At the Hall of Science, we switched to the Google Enterprise Applications
platform about 14 months ago.

Other than some hiccups when Google had an outage, the experience has been
excellent. GMail is everything that the free version is, but without ads.
You can make full use of the Labs add-ons which has allowed customizations
that make switching away from a mail-reader/integrated organization system
like Outlook much easier. Many of us set a reader like Mail.app to start up
on a weekly basis, download our mail to a local file, and keep a nice,
searchable backup if GMail goes down.

The Calendaring system has been an excellent way for us to pull together a
number of disparate systems into something that can be easily shared, the
Sites functionality has eliminated the need for an "intranet," and little
tools like chat and ability to SMS from within do change communication
speeds (granted, not always for the better- but that's a human issue, not
the tools).

And syncing contacts is gloriously easy.

Now, before I start sounding like a Google evangelist:

I would call Google Docs a work in progress. While it does allow for faster
collaboration and less headaches when Windows, Mac, and Linux people send
out documents, it's not as full featured as MS Office (or OpenOffice), and
on more than one occasion I have switched to OOo because the formatting in
Docs was driving me a little nuts (it can feel a little like WYSIWYG editing
with Dreamweaver of years past). Additionally, the death of Google Gears has
meant no offline docs right now. So we wait until HTML 5 implementation gets
into full-swing.

The package does not include tools like Maps, Earth, or Wave. Having the
ability to create customizable map points from within your own domain
(without having to write it yourself) would be very helpful for everything
from invitations to exhibits to educational programs. Alas.


Like everything, you win some and you lose some. But the overall experience
has been pretty good, and far easier for people to wrap their heads around
when learning- and our IT staff has been much happier since the switch.

Hope that helps.

.Daniel



Daniel M. Bartolini
Exhibitions
New York Hall of Science
4701 111th Street
Corona, NY 11368
[ p ] 718 . 699 . 0005  x391

Sign up for NYSCI e-news!

GOAL OF THE EXERCISE:
According to the message about switching to the Google Enterprise Applications platform, what need has the Sites functionality eliminated?

RECORD SET:
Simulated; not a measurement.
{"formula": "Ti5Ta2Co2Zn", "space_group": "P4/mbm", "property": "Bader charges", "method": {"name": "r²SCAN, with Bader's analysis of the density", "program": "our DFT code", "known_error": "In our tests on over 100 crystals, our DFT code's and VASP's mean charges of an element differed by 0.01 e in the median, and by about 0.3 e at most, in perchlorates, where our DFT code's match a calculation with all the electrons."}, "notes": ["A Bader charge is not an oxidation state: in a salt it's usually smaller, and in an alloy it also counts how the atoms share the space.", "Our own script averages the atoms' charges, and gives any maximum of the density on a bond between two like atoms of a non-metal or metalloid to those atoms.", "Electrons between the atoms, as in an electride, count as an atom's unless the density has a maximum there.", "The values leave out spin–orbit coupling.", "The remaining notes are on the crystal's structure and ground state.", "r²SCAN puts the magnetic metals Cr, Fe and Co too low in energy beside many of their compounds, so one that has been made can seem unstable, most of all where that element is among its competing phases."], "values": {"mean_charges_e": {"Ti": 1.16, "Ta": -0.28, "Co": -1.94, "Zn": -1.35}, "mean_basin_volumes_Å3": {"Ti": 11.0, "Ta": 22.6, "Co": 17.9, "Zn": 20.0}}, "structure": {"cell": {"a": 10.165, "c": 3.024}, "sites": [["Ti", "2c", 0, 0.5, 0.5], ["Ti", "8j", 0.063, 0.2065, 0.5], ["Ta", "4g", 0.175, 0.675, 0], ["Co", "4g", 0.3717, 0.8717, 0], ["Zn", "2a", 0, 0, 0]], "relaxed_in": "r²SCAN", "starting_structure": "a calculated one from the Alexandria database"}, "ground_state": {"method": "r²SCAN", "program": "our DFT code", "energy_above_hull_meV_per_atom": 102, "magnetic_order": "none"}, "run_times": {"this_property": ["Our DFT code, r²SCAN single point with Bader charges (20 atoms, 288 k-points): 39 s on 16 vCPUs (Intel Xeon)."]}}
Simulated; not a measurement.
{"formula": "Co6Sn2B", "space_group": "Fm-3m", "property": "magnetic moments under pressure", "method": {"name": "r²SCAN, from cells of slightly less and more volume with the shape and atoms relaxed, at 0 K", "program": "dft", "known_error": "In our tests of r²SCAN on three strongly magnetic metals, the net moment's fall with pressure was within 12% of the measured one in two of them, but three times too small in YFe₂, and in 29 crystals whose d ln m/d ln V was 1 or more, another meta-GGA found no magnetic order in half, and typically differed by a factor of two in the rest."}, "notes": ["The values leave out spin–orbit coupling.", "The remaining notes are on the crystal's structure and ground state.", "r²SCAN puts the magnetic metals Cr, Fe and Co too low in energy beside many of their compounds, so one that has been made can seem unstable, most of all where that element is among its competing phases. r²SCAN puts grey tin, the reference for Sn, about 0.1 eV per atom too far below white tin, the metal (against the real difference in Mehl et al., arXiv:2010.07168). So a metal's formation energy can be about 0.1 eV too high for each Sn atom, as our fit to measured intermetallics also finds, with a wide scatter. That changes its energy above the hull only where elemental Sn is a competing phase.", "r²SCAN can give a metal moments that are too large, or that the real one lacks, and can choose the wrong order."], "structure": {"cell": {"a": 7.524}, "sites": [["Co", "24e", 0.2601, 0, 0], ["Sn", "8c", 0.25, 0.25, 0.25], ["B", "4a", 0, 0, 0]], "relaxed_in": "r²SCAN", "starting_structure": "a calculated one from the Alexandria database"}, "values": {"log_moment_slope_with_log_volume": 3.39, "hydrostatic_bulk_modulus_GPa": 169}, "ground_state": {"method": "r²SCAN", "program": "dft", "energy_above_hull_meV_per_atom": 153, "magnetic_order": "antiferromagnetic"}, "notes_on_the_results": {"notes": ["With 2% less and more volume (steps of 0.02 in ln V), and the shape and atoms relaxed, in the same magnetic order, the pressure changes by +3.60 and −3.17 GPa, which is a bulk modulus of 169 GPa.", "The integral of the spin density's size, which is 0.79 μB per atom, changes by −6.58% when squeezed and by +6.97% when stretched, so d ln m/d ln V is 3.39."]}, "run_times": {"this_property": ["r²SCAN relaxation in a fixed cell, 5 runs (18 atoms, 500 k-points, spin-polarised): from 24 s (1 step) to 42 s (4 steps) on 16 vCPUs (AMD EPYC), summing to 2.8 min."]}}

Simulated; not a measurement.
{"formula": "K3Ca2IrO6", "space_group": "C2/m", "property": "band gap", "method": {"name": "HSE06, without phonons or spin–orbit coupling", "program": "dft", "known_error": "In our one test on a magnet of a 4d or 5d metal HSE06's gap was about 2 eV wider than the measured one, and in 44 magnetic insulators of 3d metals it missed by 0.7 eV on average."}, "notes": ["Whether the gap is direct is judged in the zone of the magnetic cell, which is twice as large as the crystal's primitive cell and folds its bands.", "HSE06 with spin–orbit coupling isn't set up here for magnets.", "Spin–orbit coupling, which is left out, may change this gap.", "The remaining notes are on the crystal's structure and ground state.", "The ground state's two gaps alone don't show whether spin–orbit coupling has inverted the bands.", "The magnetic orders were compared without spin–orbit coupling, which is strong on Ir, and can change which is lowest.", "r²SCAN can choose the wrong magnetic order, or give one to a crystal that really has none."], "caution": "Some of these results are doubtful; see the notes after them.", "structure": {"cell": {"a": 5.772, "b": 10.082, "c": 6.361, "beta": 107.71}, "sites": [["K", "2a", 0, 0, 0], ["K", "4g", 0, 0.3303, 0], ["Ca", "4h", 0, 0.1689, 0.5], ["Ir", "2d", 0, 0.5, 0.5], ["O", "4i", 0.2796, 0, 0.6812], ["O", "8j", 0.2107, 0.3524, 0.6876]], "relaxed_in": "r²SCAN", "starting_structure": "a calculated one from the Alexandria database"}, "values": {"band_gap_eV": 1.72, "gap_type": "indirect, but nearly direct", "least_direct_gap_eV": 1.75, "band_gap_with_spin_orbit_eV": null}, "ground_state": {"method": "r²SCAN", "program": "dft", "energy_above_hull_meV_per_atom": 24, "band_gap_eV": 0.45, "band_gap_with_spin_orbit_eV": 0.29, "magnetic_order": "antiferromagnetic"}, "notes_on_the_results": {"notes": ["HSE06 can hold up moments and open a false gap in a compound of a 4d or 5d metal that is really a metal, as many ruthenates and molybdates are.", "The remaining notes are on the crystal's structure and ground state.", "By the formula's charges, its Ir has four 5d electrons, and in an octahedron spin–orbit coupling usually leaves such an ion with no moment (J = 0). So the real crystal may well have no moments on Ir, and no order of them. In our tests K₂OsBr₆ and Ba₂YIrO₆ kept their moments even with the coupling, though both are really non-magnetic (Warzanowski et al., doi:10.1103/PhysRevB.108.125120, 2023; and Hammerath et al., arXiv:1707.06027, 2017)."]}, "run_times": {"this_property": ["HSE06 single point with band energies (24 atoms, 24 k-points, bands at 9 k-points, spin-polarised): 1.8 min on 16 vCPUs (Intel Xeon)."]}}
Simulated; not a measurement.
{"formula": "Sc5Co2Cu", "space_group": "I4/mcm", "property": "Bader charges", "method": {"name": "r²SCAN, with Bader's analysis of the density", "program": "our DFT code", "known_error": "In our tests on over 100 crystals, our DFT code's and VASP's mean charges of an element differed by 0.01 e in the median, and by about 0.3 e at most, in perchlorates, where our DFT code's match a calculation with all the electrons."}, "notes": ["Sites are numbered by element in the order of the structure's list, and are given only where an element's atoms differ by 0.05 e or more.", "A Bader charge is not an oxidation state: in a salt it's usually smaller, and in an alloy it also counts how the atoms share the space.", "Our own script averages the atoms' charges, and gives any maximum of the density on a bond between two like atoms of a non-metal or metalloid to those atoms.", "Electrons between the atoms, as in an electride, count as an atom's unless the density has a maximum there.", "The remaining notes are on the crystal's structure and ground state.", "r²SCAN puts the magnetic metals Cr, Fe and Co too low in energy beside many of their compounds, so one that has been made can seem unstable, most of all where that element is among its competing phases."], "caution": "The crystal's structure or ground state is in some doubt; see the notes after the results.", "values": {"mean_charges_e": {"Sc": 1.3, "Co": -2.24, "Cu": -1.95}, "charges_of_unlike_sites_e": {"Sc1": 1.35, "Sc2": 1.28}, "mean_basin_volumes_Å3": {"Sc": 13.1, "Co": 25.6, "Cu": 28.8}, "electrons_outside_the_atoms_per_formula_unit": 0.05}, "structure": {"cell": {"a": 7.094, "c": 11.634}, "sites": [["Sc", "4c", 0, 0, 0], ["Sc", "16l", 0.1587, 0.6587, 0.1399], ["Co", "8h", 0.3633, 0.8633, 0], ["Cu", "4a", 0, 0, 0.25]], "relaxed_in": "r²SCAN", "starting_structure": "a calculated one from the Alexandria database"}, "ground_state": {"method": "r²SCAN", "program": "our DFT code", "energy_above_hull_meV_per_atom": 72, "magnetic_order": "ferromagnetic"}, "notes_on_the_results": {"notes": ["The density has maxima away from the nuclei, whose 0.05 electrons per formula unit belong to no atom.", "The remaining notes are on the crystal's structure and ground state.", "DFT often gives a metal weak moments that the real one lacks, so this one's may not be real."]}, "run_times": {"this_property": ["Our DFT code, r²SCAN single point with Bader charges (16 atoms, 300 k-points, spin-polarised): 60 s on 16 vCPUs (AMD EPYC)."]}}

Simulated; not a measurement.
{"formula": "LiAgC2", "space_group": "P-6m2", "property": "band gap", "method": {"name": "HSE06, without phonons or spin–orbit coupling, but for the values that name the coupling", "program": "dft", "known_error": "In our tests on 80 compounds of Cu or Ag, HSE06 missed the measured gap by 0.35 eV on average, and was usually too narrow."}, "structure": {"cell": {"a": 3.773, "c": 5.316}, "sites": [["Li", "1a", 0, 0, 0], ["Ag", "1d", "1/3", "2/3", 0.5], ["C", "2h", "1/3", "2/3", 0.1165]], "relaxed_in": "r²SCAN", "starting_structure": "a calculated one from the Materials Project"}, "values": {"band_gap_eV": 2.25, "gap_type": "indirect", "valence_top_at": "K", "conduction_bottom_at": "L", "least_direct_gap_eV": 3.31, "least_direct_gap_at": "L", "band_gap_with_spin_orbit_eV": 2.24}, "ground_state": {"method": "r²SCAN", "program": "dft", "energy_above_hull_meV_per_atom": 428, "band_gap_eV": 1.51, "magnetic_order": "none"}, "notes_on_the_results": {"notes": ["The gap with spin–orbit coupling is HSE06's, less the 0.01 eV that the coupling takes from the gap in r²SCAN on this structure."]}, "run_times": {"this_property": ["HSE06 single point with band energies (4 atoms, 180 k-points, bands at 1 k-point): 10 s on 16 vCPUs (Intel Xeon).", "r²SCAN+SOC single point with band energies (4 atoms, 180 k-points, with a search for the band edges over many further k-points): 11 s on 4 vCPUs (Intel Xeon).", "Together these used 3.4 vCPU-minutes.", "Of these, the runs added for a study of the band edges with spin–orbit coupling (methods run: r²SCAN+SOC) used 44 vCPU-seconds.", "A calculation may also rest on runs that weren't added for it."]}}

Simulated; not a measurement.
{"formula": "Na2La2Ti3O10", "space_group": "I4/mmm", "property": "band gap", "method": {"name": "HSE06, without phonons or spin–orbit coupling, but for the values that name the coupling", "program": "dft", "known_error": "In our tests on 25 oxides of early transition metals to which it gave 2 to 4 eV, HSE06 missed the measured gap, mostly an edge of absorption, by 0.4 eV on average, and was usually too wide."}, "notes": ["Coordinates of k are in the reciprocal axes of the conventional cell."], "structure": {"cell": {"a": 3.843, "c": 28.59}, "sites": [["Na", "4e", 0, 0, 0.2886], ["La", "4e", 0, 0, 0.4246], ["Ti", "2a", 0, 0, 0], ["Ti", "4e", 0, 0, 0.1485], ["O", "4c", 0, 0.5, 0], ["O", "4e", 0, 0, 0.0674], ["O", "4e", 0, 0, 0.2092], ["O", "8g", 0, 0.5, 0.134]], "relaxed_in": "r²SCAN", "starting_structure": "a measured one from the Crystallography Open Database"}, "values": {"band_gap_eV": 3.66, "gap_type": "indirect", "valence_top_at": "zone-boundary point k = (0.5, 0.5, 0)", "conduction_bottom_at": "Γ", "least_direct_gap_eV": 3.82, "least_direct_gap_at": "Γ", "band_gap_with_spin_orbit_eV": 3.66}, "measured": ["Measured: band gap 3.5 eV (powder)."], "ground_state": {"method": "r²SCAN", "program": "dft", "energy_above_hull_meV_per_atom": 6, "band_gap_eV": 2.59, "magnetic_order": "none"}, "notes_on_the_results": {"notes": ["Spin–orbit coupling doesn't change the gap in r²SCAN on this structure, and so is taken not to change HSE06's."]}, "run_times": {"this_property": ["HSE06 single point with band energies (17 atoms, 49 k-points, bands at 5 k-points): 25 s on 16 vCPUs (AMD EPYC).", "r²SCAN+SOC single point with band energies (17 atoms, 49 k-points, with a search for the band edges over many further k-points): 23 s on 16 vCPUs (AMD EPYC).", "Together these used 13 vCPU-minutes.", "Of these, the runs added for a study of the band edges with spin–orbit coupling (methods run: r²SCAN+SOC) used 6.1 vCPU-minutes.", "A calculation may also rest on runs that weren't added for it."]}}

TASK ANSWER:
The need for an "intranet."